What is not in dispute in this passage is that this story is about gift giving. The magi make the journey to Bethlehem to give gifts to the newborn king.
At Christmas we celebrate the gift God has given us - Jesus Christ. And as an expression of thanks and praise for this gift of God-with-us, we share our gifts with God. What gifts do you give to God? What specific gifts do you give?
When Jesus became a man, he taught his followers that the way we treat one another is how we treat him. If we neglect each other's needs, we neglect Christ. If we treat one another with compassion, we give a gift to Christ.
John Buchanan, the senior pastor at Fourth Presbyterian Church in Chicago tipped me off to a children's book that I purchased this past week and plan to give to my grandchildren. I'd like to share the story with you.
It is June 2002 and a young man who has been attending Stanford University has gone home to his Maasai village in a remote part of Kenya. His name is Kimeli and he has been away from his country for a long time.
"Once the Maasai were feared warriors, but now they live peaceably as nomadic cattle herders. They treat their cows as kindly as they do their children. They sing to them. They give them names. They shelter the young ones in their homes. Without the herd, the tribe might starve. To the Maasai, the cow is life."
"A child asks Kimeli if he has brought any stories. He nods. He has brought one story with him, a story that has burned a hole in his heart."
In a tradition as old as the Maasai, the tribe gathers under an acacia tree to hear the story.
There is a terrible stillness in the air as the tale unfolds. Kimeli tells of buildings so high they touch the sky. Fires so hot they melt iron. Smoke and dust so thick they block out the sun. More than three thousand souls are lost. And as the story ends, a great silence falls over the Maasai."
"Kimeli knows his people. They are fierce when provoked, but moved to kindness when they hear of suffering and injustice."
"One of the elders speaks. "What can we do for these poor people?"
"Nearby a cow lows and heads turn toward the herd. Kimeli offers his only cow and asks for the people's blessing. They give their blessing, but want to do something more."
"The tribe sends word to the United States Embassy in Nairobi that they want to speak to someone. The embassy sends a diplomat. As his jeep bounces along the rugged roads, the American wonders what complaint the elders might have."
"But when he reaches the village, he discovers that he has been invited to a special ceremony. Hundreds of Maasai in their brilliant red tunics and spectacular beaded collars greet him. He can only marvel at their songs, dancing and speeches."

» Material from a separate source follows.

ZrNbMn4 (#216), parallel magnetic moments by PBEsol → magnetic moment 0.47 μB/atom
ReFeAl (#107) by SevenNet-l3i5 (machine-learned potential) (remark: doubtful: it relaxed to a cell whose proportions differ from the given one's by over 8%) → elastic stiffness c44 92.58 GPa, isotropic Poisson ratio (VRH) 0.326, longitudinal sound velocity v_l (polycrystalline) 4.354 km s⁻¹, S-wave velocity of the polycrystalline material 2.212 km s⁻¹, Debye temperature (elastic) 315.5 K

"Then, everyone gathers on a sacred knoll apart from the village. The only sound is the gentle chiming of cowbells. The elders chant a blessing and then present a gift: fourteen cows for America. Because there is no nation so powerful it cannot be wounded, nor a people so small they cannot offer mighty comfort."1
As we embark on this new year, I encourage you to walk through these twelve months with a vulnerable heart. Dare to let those who suffer touch you deeply. And keep in mind: There is no one so blessed that she/he has no needs. And you are never so empty or inadequate that you have no gift to give.
1. I have condensed this story from Carmen Deedy's wonderful book, 14 Cows For America, (Atlanta: Peachtree Publishers, 2009).